Alas, they did not return so I jotted down the registration number hoping I could find out where the car lived.

Some time later I tracked the car to a house in Longford, only a few kilometers from where I had first seen it. 

With some trepidation I knocked on the door and was greeted by a gentleman by the name of Ron MORLEY.  I told him about my interest in Rovers and explained that I had spotted his at Woolmers.  Fortunately, he was very keen to show me the car and even took me for a drive.  I could not believe it when he said:  ‘Would you like a drive?’  Would I what!

I was impressed as to how well the car performed compared to the several automatics I had driven.  It actually pushed me back into my seat when I accelerated, and I wasn’t even trying.

I met Ron’s wife Sally and said should they ever decide to sell, would they do me the honour of giving me first offer.  They agreed and we exchanged details.

I learned that Ron and Sally purchased the car new in Melbourne in April 1975.  It was manufactured in England in October, 1974. They had kept a file of receipts for every cent spent on the car from day one.

The car had lived in Melbourne, Sydney, Perth WA and then Tasmania.  The car was driven around Australia in 1983/84, travelling from Melbourne to Sydney, back to Melbourne then to Adelaide and back to Sydney along the Murray River, then to Brisbane, Cooktown then Darwin through the Barclay Tablelands, then to Wyndum, Albany, Esperance, Kalgoorlie, then to Perth.  The trip took a total of 16 months.  Ron and Sally slept in a tent along the way.

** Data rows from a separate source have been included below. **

O 6.556 1.684 8.006
V 8.646 4.35 7.967
V 5.358 4.501 8.12
V 0.737 7.629 8.197
V 0.897 4.649 8.518
V 4.471 6.621 8.576
V 0.701 10.455 8.714
V 6.126 10.441 8.765
V 3.429 1.506 8.88
Ta 8.566 1.466 8.942
V 7.138 6.388 8.855
Ta 3.36 8.993 8.907
Ta 8.685 8.849 9.196
V 3.382 3.914 9.646
V 1.283 2.155 9.765
V 5.843 2.485 9.94
V 2.283 6.266 9.909
Ta 9.777 6.177 10.09
V 9.792 3.305 10.306
V 7.521 4.301 10.328
V 0.861 8.48 10.275
Ta 5.831 8.346 10.387
V 5.117 5.488 10.636
V 2.317 0.154 10.842
V 10.058 0.229 10.819
V 4.654 0.205 10.857
V 7.343 10.487 10.962
V 7.362 6.61 11.443
V 3.291 7.826 11.387
Ta 1.17 4.338 11.532
V 8.133 2.236 11.713
V 3.65 2.629 11.694
Ta 9.131 8.326 12.136
V 1.041 6.848 12.302
V 0.717 1.729 12.359
V 5.811 1.366 12.669
Ta 6.38 4.255 12.788
Ta 9.143 5.287 12.841
V 5.281 7.061 12.835
Ta 1.236 9.494 12.831
Ta 3.42 5.105 12.869
V 4.154 9.457 13.049
V 6.665 9.369 13.145
V 8.967 0.244 13.159
V 3.076 1.017 13.537
V 9.489 2.855 13.675
V 1.878 3.168 13.966
V 7.465 6.871 14.245
V 0.813 5.625 14.415
Ta 2.961 7.39 14.398
V 7.248 1.537 14.49
V 0.017 8.174 14.611
Ta 4.756 2.974 14.73
V 5.165 5.66 14.996
Ta 0.367 0.795 15.054
V 5.087 0.324 15.164
V 5.459 8.283 15.262
V 8.381 9.313 15.261
Ta 7.587 4.258 15.385
V 2.603 9.836 15.45
V 2.76 4.875 15.834
Ta 0.084 3.705 15.964
V 2.579 2.019 16.102
Ta 9.379 6.567 16.285
V 8.696 1.553 16.385
V 1.541 7.745 16.625
V 6.696 6.706 16.693
V 6.729 10.02 16.783
V 6.529 2.058 16.915
V 3.885 6.612 17.018
V 10.109 9.52 16.957
Ta 5.179 4.189 17.225
V 3.995 8.863 17.154
V 4.308 1.2 17.395
V 0.693 5.41 17.843
Ta 1.88 10.412 17.834
V 2.5 3.414 17.902
Ta 0.226 2.005 17.994
Ta 8.594 4.173 18.014
O 7.479 4.622 19.615
Si 10.446 4.057 19.961
O 0.899 5.529 20.099
O 0.869 2.633 20.32
Si 7.885 4.629 21.181
O 9.416 4.027 21.265
O 1.944 0.279 21.372
O 1.967 7.923 21.417
Si 1.408 6.343 21.467
Si 1.04 1.658 21.643
O 9.085 8.531 21.719
O 7.992 6.133 21.808
O 10.053 0.937 21.863
O 2.508 5.28 22.046
O 6.815 3.773 22.068
Si 1.853 9.364 22.239
O 0.096 6.42 22.392
Si 9.541 9.955 22.423
Si 9.114 7.071 22.495
O 1.76 2.721 22.731
O 4.302 3.448 22.965
Si 2.774 4.021 23.06
O 0.441 9.424 23.076
O 8.176 10.255 23.222
Si 5.895 3.224 23.28
O 2.916 9.551 23.452
O 6.267 1.642 23.574
O 8.854 7.126 24.1
Si 7.542 0.856 24.201
O 8.749 1.915 24.485
O 2.588 4.799 24.521
O 6.249 4.012 24.642
O 2.01 7.531 24.702
Si 2.44 9.108 24.947
Si 2.783 6.215 25.314
O 4.346 6.633 25.534
O 7.285 0.125 25.64
Si 8.846 6.803 25.685
O 1.366 10.121 25.653
O 3.709 9.151 25.94
Si 9.096 2.168 26.037
O 7.727 5.665 26.007
O 6.223 8.361 25.976
Si 6.901 4.273 26.083
O 10.333 3.194 26.206
O 10.21 6.172 26.306
Si 4.735 7.981 26.373
O 8.681 8.273 26.395
O 7.789 2.99 26.603
Si 7.411 9.276 26.56
O 9.71 0.762 26.715
O 2.256 6.193 26.843
Si 0.773 0.273 27.027
O 5.659 4.417 27.143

It was totally refurbished in 1996 in WA, having a total panel-off re-spray in the original colour, a new vinyl top and was re-upholstered in Connolly hide replacing the original velour.  A security system incorporating remote central locking was fitted.

I kept in touch with Ron and Sally about once a year just to check on how the Rover was going.  They continued to assure me that I had first offer and when they were ready to sell they would be in touch.  I did not push the matter as at the time I did not have the cash or garage space; so the wait suited us both.

This situation continued for 8 years from 2000-2008. 

In 2003 the National Rove came to Tassie and I was glad to assist the organizing committee where I could.  My idea of heaven was the evening the street outside our house was lined with Rovers when my wife and I hosted a welcome to Tassie meal for the participants.

In March 2008 I rang Ron and said that I would be ready to take over the Rover whenever he was ready, as I now had access to the cash and a spare lock-up garage.  He said they had since purchased a Honda CRV and the Rover had become a second car and was not getting much use.  He said he would discus it with Sally and call me back at the end of the weekend.

It felt like a very long weekend but eventually the phone rang.  Ron said yes, they would sell and they would be happy for me to buy the car. 

I was about to embark on my third successive visit to Melbourne for the B and E/RACV Classic Showcase and they were expecting guests to stay so we agreed on a price (accepted without quibble) and I said I would visit them in 3 weeks.

It was with much excitement that my wife Lorraine drove me to Longford with a bank cheque in hand.  Ron and Sally met us and the Rover was in the garage having been serviced, filled with fuel and professionally detailed.  They had even bought new Rover key rings for the two keys, one for each of us.

I was humbled to say the least.  After 34 years of ownership they were parting with a family friend they clearly loved.

I assured them that I would keep in touch and the car would visit regularly.

After a few explanations and the handover of the file of receipts Ron said, ‘How about we crack the champagne’. How could I resist!  So we wet the Rovers head.  This is definitely the way to do business!

There were tears all round as I headed off with a toot of the horn and a wave and I could see them in the rear view mirror watching as I drove off.

I have since taken the car back to show them. My wife and I presented them with a bouquet of flowers and a framed group of photos of the car including a photo of them standing in front of the car on the day we took it over. More tears.

Now, my proud ownership has begun, backed up by the terrific support from the RCCA.